Aim of the exercise:
According to the cheatballs recipe, what size should the small balls of sausage meat be?

··· Source text

Cheatballs with Tomato Sauce

Image of cheatballs and tomato sauce with pasta

Cheat’s meatballs, these (what on earth did you think I meant?). You can tweak the flavourings to your heart’s content but all you really need is some seriously good-quality sausage meat and an egg to bind it. Paired with a quick home-made tomato sauce and a robust pasta, this makes a very satisfying supper.

I like Italian fennel sausage with this recipe. I also like sausage flavoured with lots of black pepper. Both work equally well, or you can add herbs and spices to suit your own preferences. You need something with a bit of punch and texture. Just don’t buy what my family used to call ‘city sausage’ – that bland, pink, squishy stuff that looks like something alien leaking from the ceiling of a spaceship in a sci-fi film.

These little meatballs freeze well so if you have space, make extra, cook them and freeze them for a super-easy supper down the line. Then just drop them (defrosted) into a pre-made tomato sauce and bingo, supper sorted on one of those nights when even ‘phoning for a takeaway seems like too much effort.

Cheatballs

Image of cheatballs cooking in tomato sauce

Ingredients:

700-800g good quality sausage meat

Flavourings of your choice

1 egg, beaten

Flour

Oil

A few fresh herbs to garnish and some grated parmesan

Method:

If you’re using sausages rather than sausage meat, slit the skins and peel them off. Put the sausage meat into a big bowl and add any extra flavourings – try lightly bashed fennel seeds, black pepper, chilli, grated onion, oregano or parsley.

Bind with a beaten egg and form into small balls the size of a marble. Put some plain flour on a plate and roll the meatballs in it to coat them lightly.

Heat a few tablespoons of oil in a frying pan and fry the meatballs in batches until they’re brown all over. Don’t crowd the pan or they’ll steam instead of frying. Place on kitchen paper to drain. You can freeze them at this point, once cooled.

······
··· Input data

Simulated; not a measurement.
{"formula": "Ir2Zn3Al8", "space_group": "Cmmm", "property": "orbital make-up of the electronic states", "method": {"name": "r²SCAN, with Löwdin's projections of the states", "program": "our DFT code", "known_error": "In our tests on 61 crystals, our DFT code and VASP agreed within 0.05 eV on a centre and 1 point on a share nine times in ten, but another choice of orbitals often changes a share by 10 to 60% of itself, and typically moves a centre by 0.1 eV, or by 0.3 for an early metal's d and 0.7 for a metal's p."}, "notes": ["Our DFT code projects the states on free atoms' orbitals, made orthogonal by Löwdin's method, and our own script averages over energy, so counts and shares are approximate.", "A shell's centre is the mean energy of the middle 80% of its filled states, over all its element's atoms, and its marks are the means around their 10% and 90% points. Its count includes its share of the bonds, so a formally empty shell has one too.", "In our tests against measurement (in arXiv:1505.05245 and arXiv:2007.11150), r²SCAN put the d states of Zn and Cd 1.6 to 3.2 eV too high.", "Energies are from the Fermi level, and states are counted down to −12 eV, or −17 for Zn 3d and Al 3p. A shell may have gaps between its marks, so its centre is a mean and needn't be a level. Weight in a distant band can pull a mark far out, and the centre too.", "Densities of states are of both spins, and are converged to about 5%, except beside narrow peaks and in dips. Those at the Fermi level are averaged over about 0.1 eV, so beside a steep edge they take in its tail.", "The rest of the states lies in shells that aren't named, such as most elements' outer s, or in no orbital, as between the atoms. Most metals' empty p shells aren't projected on, so their neighbours' counts and shares take in part of that weight.", "These states are calculated without spin–orbit coupling, which would split Ir 5d."], "structure": {"cell": {"a": 8.295, "b": 12.044, "c": 4.296}, "sites": [["Ir", "4i", 0, 0.221, 0], ["Zn", "2a", 0, 0, 0], ["Zn", "4h", 0.2922, 0, 0.5], ["Al", "4j", 0, 0.1187, 0.5], ["Al", "4j", 0, 0.3385, 0.5], ["Al", "8p", 0.2204, 0.3665, 0]], "relaxed_in": "r²SCAN", "starting_structure": "a calculated one from the Alexandria database"}, "values": {"filled_shells": {"Ir 5d": {"electrons_per_atom": 8.3, "centre_eV": -3.54, "lower_mark_eV": -5.4, "upper_mark_eV": -1.5}, "Zn 3d": {"electrons_per_atom": 9.9, "centre_eV": -7.83, "lower_mark_eV": -8.3, "upper_mark_eV": -7.4}, "Al 3p": {"electrons_per_atom": 2.3, "centre_eV": -3.81, "lower_mark_eV": -8.1, "upper_mark_eV": -0.6}}, "states_at_the_fermi_level_per_eV_per_atom": 0.33, "mean_states_per_eV_per_atom_in_ranges_from_the_fermi_level": {"−1.5 to 0 eV": 0.4, "−0.3 to 0 eV": 0.34, "0 to 0.3 eV": 0.32, "0 to 1.5 eV": 0.2}, "shares_at_the_fermi_level_percent": {"Al 3p": 63, "Ir 5d": 12, "Zn 3d": 1, "the rest": 24}, "states_at_the_fermi_level_per_eV_per_atom_of_its_element": {"Ir 5d": 0.26, "Zn 3d": 0.016, "Al 3p": 0.33}}, "ground_state": {"method": "r²SCAN", "program": "our DFT code", "energy_above_hull_meV_per_atom": 61, "magnetic_order": "none"}, "notes_on_the_results": {"notes": ["Within 1.5 eV of the Fermi level the density of states, per eV and atom and averaged over about 0.1 eV, is highest (0.43) at −1.25 eV. Within 1.5 eV of the Fermi level it is lowest (0.13) at +1.15 eV."]}, "run_times": {"this_property": ["Our DFT code, r²SCAN single point with density of states (13 atoms, 200 k-points, 1,500-point k-mesh for the density of states): 10 s on 16 vCPUs (AMD EPYC)."]}}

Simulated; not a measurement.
{"formula": "RuGe", "space_group": "P2_13", "property": "relaxed structure and ground state", "method": {"name": "vdW-DF-cx", "program": "VASP 6.6.1", "in_general": "The crystal is relaxed with density functional theory in VASP, a plane-wave PAW code, using vdW-DF-cx, a nonlocal van der Waals functional, with spin. DFT starts from a learned potential's guess (PET-MAD or PET-OMat) where that lies near the starting structure, and from the starting structure too where the guess goes far. A few collinear magnetic orders are tried wherever a moment survives, and the relaxation keeps the starting symmetry unless such an order lowers it. All this is at 0 K, for perfectly ordered crystals, without zero-point energy, spin–orbit coupling or a Hubbard U. VASP gives the energies, forces and stresses, and our own optimiser moves the atoms and the cell, with the stress corrected for the finite cutoff."}, "structure": {"cell": {"a": 4.837}, "sites": [["Ru", "4a", 0.3703, 0.3703, 0.3703], ["Ge", "4a", 0.6628, 0.6628, 0.6628]], "relaxed_in": "vdW-DF-cx", "starting_structure": "a calculated one from the Materials Project", "before_relaxation": {"space_group": "P2_13", "cell": {"a": 4.857}, "sites": [["Ru", "4a", 0.3725, 0.3725, 0.3725], ["Ge", "4a", 0.664, 0.664, 0.664]]}}, "values": {"volume_Å3_per_atom": 14.15, "density_g_per_cm3": 10.19, "formation_energy_eV_per_atom": -0.293, "band_gap_eV": 0.14, "least_direct_gap_eV": 0.25, "magnetic_order": "none"}, "notes_on_the_results": {"notes": ["Relaxed RuGe: space group P2_13, 8 atoms in the primitive cell, 14.15 Å³ per atom, 10.19 g/cm³", "Neighbours: Ru has 7 Ge (1 at 2.45, 3 at 2.48 and 3 at 2.77 Å) and 6 Ru at 2.96 Å. Ge has 7 Ru (1 at 2.45, 3 at 2.48 and 3 at 2.77 Å). The shortest Ge–Ge distance is 3.01 Å.", "Formation energy: −0.293 eV per atom, from hcp Ru (space group P6_3/mmc) and Ge (space group Fd-3m).", "Magnetism: no moments survive from a start with parallel spins.", "Band gap (vdW-DF-cx): 0.14 eV, indirect, from a point near k = (0.2, 0, 0) to a point near k = (0.27, 0.25, 0). The least direct gap is 0.25 eV, at a point near k = (0.3, 0.19, 0.01). Here k is in the reciprocal axes of the conventional cell."]}, "run_times": {"this_calculation": ["VASP, vdW-DF-cx single point, 3 runs (8 atoms): from 34 s (256 k-points) to 2.6 min (54 k-points, spin-polarised, light settings) on 16 vCPUs (AMD EPYC), summing to 3.8 min.", "The learned potential PET-OMat, finite-difference Hessian to precondition DFT's relaxation (8 atoms): 10 s on 4 vCPUs (AMD EPYC).", "VASP, vdW-DF-cx relaxation (8 atoms, 5×5×5 k-mesh, 3 steps): 62 s on 16 vCPUs (Intel Xeon).", "VASP, vdW-DF-cx single point with band energies (8 atoms, 250 k-points, bands at 173 k-points): 2.5 min on 16 vCPUs (AMD EPYC).", "Together these used 2.0 vCPU-hours."]}}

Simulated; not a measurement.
{"formula": "CaY4Bi5", "space_group": "Immm", "property": "surface energy and work function", "of": {"face": "(0 0 1)", "termination": "half a plane of CaBi, with Y at 2.21 Å beneath it as cut"}, "method": {"name": "r²SCAN+rVV10 on a slab", "program": "dft", "known_error": "In our r²SCAN tests, work functions were 0.2 eV too low on average and up to 0.7 (37 faces of 16 crystals), and five elements' mean surface energies within 21% of measurement; compounds' are untested."}, "notes": ["The surface stress is rough: in our test on one face of a metal, it went from 0.8 to 1.9 N/m with the mesh and the thickness.", "The cut leaves half of one plane on each side, and a face that ends in a whole plane can have very different values.", "The cut breaks 7.1 Ca–Bi (3.22 Å) and 7.1 Y–Bi (3.14 Å) bonds per nm², for the two new faces together.", "The slab is bare and stoichiometric. A learned potential (PET-OMat) chose its cut and starting positions, from which r²SCAN+rVV10 relaxed it. A reconstruction may have been missed, and no other thickness was tried.", "The values leave out spin–orbit coupling."], "structure": {"cell": {"a": 4.466, "b": 6.312, "c": 22.418}, "sites": [["Ca", "2a", 0, 0, 0], ["Y", "4i", 0, 0, 0.2004], ["Y", "4i", 0, 0, 0.4014], ["Bi", "2d", 0.5, 0, 0.5], ["Bi", "4j", 0.5, 0, 0.1033], ["Bi", "4j", 0.5, 0, 0.3005]], "relaxed_in": "r²SCAN+rVV10", "starting_structure": "a calculated one from the Alexandria database", "slab": {"atoms": 20, "thickness_A": 11.2, "surface_cell": {"a": 6.31, "b": 8.93, "gamma": 90.0}}}, "values": {"surface_energy_J_per_m2": 0.91, "work_function_eV": 4.3, "tensile_surface_stress_averaged_over_directions_N_per_m": 0.7, "outer_atoms_move_out_from_slab_middle_A": {"Ca": -0.14, "Bi": 0.02}}, "ground_state": {"method": "r²SCAN+rVV10", "program": "dft", "energy_above_hull_meV_per_atom": 25, "magnetic_order": "none"}, "notes_on_the_results": {"notes": ["Another cut of this face gives 0.97 J/m², as the mean of its two sides."]}, "run_times": {"this_property": ["The learned potential PET-OMat, first guess at the structure, which DFT may not use (10 atoms): 6 s on 4 vCPUs (AMD EPYC).", "The learned potential PET-OMat, screening and relaxations of candidate slabs, 3 runs (at most 112 atoms): from 25 s (1 face) to 2.6 min (14 faces) on 16 vCPUs (Intel Xeon), summing to 4.0 min.", "r²SCAN+rVV10 relaxation in a fixed cell, 5 runs (cell with vacuum): from 11 s (10 atoms, 54 k-points, 4 steps) to 2.2 min (60 atoms, 20 k-points, 5 steps) on 16 vCPUs (AMD EPYC), summing to 4.6 min.", "r²SCAN+rVV10 single point, 10 runs: from 11 s (10 atoms, 117 k-points, cell with vacuum) to 3.6 min (60 atoms, 35 k-points, cell with vacuum) on 16 vCPUs, summing to 12 min.", "Together these used 5.4 vCPU-hours.", "These runs were for 5 cuts of its faces together."]}}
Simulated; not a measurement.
{"title": "Ordered monolayers of R–Si(OH)₃ (R = undec-10-enyl) on α-quartz SiO₂(0001) with 9.7 geminal silanols per nm²", "method": "Plane-wave PAW DFT in VASP 6.6.1, at 0 K with no vibrations. rev-vdW-DF2 relaxed the structures, and r²SCAN+rVV10, optB88-vdW and BEEF-vdW are single points on those. The three vdW-DFs use VASP's recommended PAW datasets at 500 eV, and r²SCAN+rVV10 harder ones at 600 eV. The single points have real-space projectors, a dipole correction and on a metal a finer mesh of k-points than the relaxations. Smearing is Gaussian, of 0.15 eV on a metal and otherwise 0.03, and energies are extrapolated to none. At each density, rigid molecules with extended chains were packed from random starts, the learned potential PET-MAD-S with D3 relaxed and varied the best of those, and DFT relaxed the lowest few. The free molecule is the lowest of up to four conformers, with its chain extended.", "known_errors": "This kind of calculation missed our marks against measured monolayers, each of which was compared at its measured density, or else at the one with the lowest energy per molecule. For 30 layers the change of work function was off by 0.5 to 0.6 eV (65 to 83%, by the functional), mostly too negative, which is about as poor as guessing one value. Only 7 of those were measured from a clean face, and there rev-vdW-DF2 was off by 0.4 eV (54%). The tilts of 20 were 24° (121%) too large, the thicknesses of 10 were off by 20%, and the densities of 15 by 18%, both mostly too small. The energies are unchecked. A second, harder search of 55 random layers found a packing over 0.1 eV lower for 3 of them, by up to 0.3 eV (16%). It moved their changes of work function, which depend strongly on the packing, by about 0.14 eV (12%) on average, and by up to 1.6 eV. Finer k-points moved 16 layers' energies by at most 0.02 eV (0.3% on average). The layer is a perfect crystal with at most three molecules in its cell, on a flat face. So small a cell can space the heads unevenly, which overstates a layer's crowding. A real layer has disordered chains, domains and pinholes, and may rebuild the face, as thiolates do on Cu, Ag and Au by binding adatoms. The search started from the stated form of the head, with acidic protons free to move, so another form may be lower. No barrier to forming the layer, or to its falling apart, was calculated. The energies leave out the entropy that a gas loses on binding, and any solvent, so they don't by themselves say which density forms. Its silanols aren't condensed with each other, as a real silane layer's partly are.", "face": {"name": "α-quartz SiO₂(0001) with 9.7 geminal silanols per nm²", "made": "The slab was cut from the bulk crystal, with five planes of Si. Its lowest layers are held at the bulk's places, and their cut bonds are capped with OH. Its top was annealed with the learned potential PET-MAD-S 1.6, and r²SCAN+rVV10 then chose among several forms. It keeps the lattice constants of r²SCAN+rVV10, and was relaxed again in each layer's own cell."}, "molecule": {"formula": "C₁₁H₂₄O₃Si", "smiles": "O[Si](O)(O)CCCCCCCCCC=C", "R": "undec-10-enyl"}, "equation": "O–H* + R–Si(OH)₃ → O–Si(OH)₂R* + H₂O", "notation": "* marks what is on the face, and a negative energy is downhill from the clean face and the gas. A tilt is from the face's normal, and the thickness runs from the clean face's highest atom to the molecules' highest, both other than H. The change of work function is that of the vacuum level over the face, against that under the slab. It leaves out band bending.", "layers": [{"molecules_per_nm²": 4.87, "area_per_molecule_Å²": 20.5, "molecules_in_the_cell": 1, "k_points": "4×4", "energy_of_the_equation_per_molecule_eV": {"rev-vdW-DF2": -1.21, "r²SCAN+rVV10": -1.33, "optB88-vdW": -1.71, "BEEF-vdW": -0.66}, "energy_per_area_in_rev-vdW-DF2_eV_per_nm²": -5.9, "change_of_work_function_eV": {"rev-vdW-DF2": -1.02, "r²SCAN+rVV10": -1.0, "optB88-vdW": -1.02, "BEEF-vdW": -1.02}, "tilt_of_each_tail_degrees": [35], "thickness_Å": 13.4, "gauche_bonds_within_the_cell's_tails": 0, "each_molecule's_bonds_to_the_face_Å": ["Si–O 1.64"], "packings_relaxed_with_the_potential": 80, "DFT's_other_packings_above_it_eV_per_molecule": [0.0, 0.07], "notes_on_the_results": {"doubts": ["One of the face's O has moved by 0.9 Å under the layer, and the values include that change of the face."]}}, {"molecules_per_nm²": 3.25, "area_per_molecule_Å²": 30.8, "molecules_in_the_cell": 2, "k_points": "2×2", "energy_of_the_equation_per_molecule_eV": {"rev-vdW-DF2": -1.11, "r²SCAN+rVV10": -1.16, "optB88-vdW": -1.56, "BEEF-vdW": -0.84}, "energy_per_area_in_rev-vdW-DF2_eV_per_nm²": -3.6, "change_of_work_function_eV": {"rev-vdW-DF2": -0.56, "r²SCAN+rVV10": -0.54, "optB88-vdW": -0.56, "BEEF-vdW": -0.55}, "tilt_of_each_tail_degrees": [54, 54], "thickness_Å": 10.3, "gauche_bonds_within_the_cell's_tails": 0, "each_molecule's_bonds_to_the_face_Å": ["Si–O 1.67", "Si–O 1.65"], "packings_relaxed_with_the_potential": 80, "DFT's_other_packings_above_it_eV_per_molecule": [0.02, 0.1], "notes_on_the_results": {"doubts": ["One of the face's O has moved by 0.8 Å under the layer, and the values include that change of the face."]}}], "between_the_densities": {"molecules_per_nm²_with_the_lowest_energy_per_molecule": {"rev-vdW-DF2": 4.87, "r²SCAN+rVV10": 4.87, "optB88-vdW": 4.87, "BEEF-vdW": 3.25}, "one_density_is_within_0.05_eV_of_the_lowest_in_every_method": false, "energy_of_each_added_molecule_eV": {"from 3.25 to 4.87 per nm²": {"rev-vdW-DF2": -1.4, "r²SCAN+rVV10": -1.7, "optB88-vdW": -2.0, "BEEF-vdW": -0.3}}, "note": "An added molecule's energy is a small difference between two layers, which magnifies their errors several times."}, "structure_of_one_layer": {"molecules_per_nm²": 4.87, "cell_Å": [[-0.92, 4.78, 0.0], [-4.599, 1.593, 0.0], [0.0, 0.0, 48.0]], "atoms_Å": ["Si -0.49 2.56 2.10 held", "O -4.12 5.29 2.70 held", "O -0.87 1.54 3.29 held", "Si -2.13 0.74 3.89 held", "O -2.54 4.10 4.49", "O -2.85 1.56 5.11", "Si -2.89 3.07 5.71", "O -4.35 3.38 6.33", "O -1.82 3.25 6.92", "Si -5.10 4.14 7.56", "O -4.19 5.31 8.24", "O -0.84 1.44 8.72", "Si -2.06 0.59 9.34", "O -4.30 3.22 1.00 held", "H -4.60 2.30 1.01 held", "O -1.66 3.46 1.44 held", "H -2.56 3.19 1.19 held", "O -2.53 1.25 10.75", "O -2.47 3.84 9.70", "H -3.19 3.37 10.22", "Si -3.52 1.44 12.05", "O -4.05 2.97 11.75", "O -4.75 0.34 12.00", "C -2.57 1.12 13.61", "C -3.37 0.89 14.90", "C -3.95 2.16 15.53", "C -4.59 1.89 16.89", "C -5.17 3.12 17.58", "C -5.77 2.80 18.95", "C -6.30 4.03 19.69", "C -6.89 3.69 21.06", "C -7.30 4.93 21.87", "C -7.83 4.59 23.23", "C -8.87 5.19 23.82", "H -4.85 3.49 12.00", "H -5.27 0.40 11.15", "H -1.97 0.22 13.38", "H -1.86 1.95 13.76", "H -4.19 0.17 14.72", "H -2.72 0.41 15.65", "H -4.69 2.62 14.84", "H -3.14 2.91 15.64", "H -3.84 1.42 17.55", "H -5.40 1.13 16.76", "H -5.93 3.59 16.94", "H -4.37 3.88 17.70", "H -6.58 2.06 18.83", "H -5.00 2.31 19.58", "H -5.48 4.76 19.81", "H -7.06 4.54 19.07", "H -6.15 3.12 21.65", "H -7.77 3.03 20.93", "H -6.41 5.58 21.98", "H -8.05 5.53 21.31", "H -7.30 3.80 23.77", "H -9.20 4.91 24.82", "H -9.42 6.00 23.33"]}, "run_times": ["rev-vdW-DF2 relaxation of a molecule in VASP, with the learned potential PET-MAD-S choosing the steps, 3 runs (39 atoms): 426 to 621 s each on 32 vCPUs (AMD EPYC).", "single points of a molecule in VASP, in rev-vdW-DF2, optB88-vdW, BEEF-vdW (39 atoms): 447 s on 32 vCPUs (Intel Xeon).", "single points of a molecule in VASP, in r²SCAN+rVV10 (39 atoms): 502 s on 32 vCPUs (Intel Xeon).", "rev-vdW-DF2 relaxation of a molecule in VASP, with the learned potential PET-MAD-S choosing the steps (3 atoms): 206 s on 8 vCPUs (AMD EPYC).", "single points of a molecule in VASP, in rev-vdW-DF2, optB88-vdW, BEEF-vdW (3 atoms): 410 s on 8 vCPUs (AMD EPYC).", "single points of a molecule in VASP, in r²SCAN+rVV10 (3 atoms): 295 s on 8 vCPUs (AMD EPYC).", "search over packings with the learned potential PET-MAD-S and D3 (57 atoms): 467 s on 16 vCPUs (AMD EPYC).", "rev-vdW-DF2 relaxation in VASP, with the learned potential PET-MAD-S choosing the steps, 9 runs (57 to 135 atoms): 506 to 2,384 s each on 32 vCPUs (AMD EPYC, Intel Xeon).", "rev-vdW-DF2 relaxation in VASP, with the learned potential PET-MAD-S choosing the steps, 2 runs (21 atoms): 463 to 692 s each on 16 vCPUs (AMD EPYC).", "single points in VASP, in rev-vdW-DF2, optB88-vdW, BEEF-vdW, 3 runs (57 to 135 atoms): 477 to 904 s each on 32 vCPUs (AMD EPYC).", "single points in VASP, in r²SCAN+rVV10, 4 runs (21 to 135 atoms): 374 to 937 s each on 32 vCPUs (AMD EPYC).", "single points in VASP, in rev-vdW-DF2, with spin, 2 runs (57 to 135 atoms): 447 to 629 s each on 32 vCPUs (AMD EPYC).", "single points in VASP, in rev-vdW-DF2, optB88-vdW, BEEF-vdW (21 atoms): 429 s on 16 vCPUs (AMD EPYC).", "search over packings with the learned potential PET-MAD-S and D3 (135 atoms): 1,189 s on 32 vCPUs (AMD EPYC)."]}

······

Solution to the problem:
The size of a marble.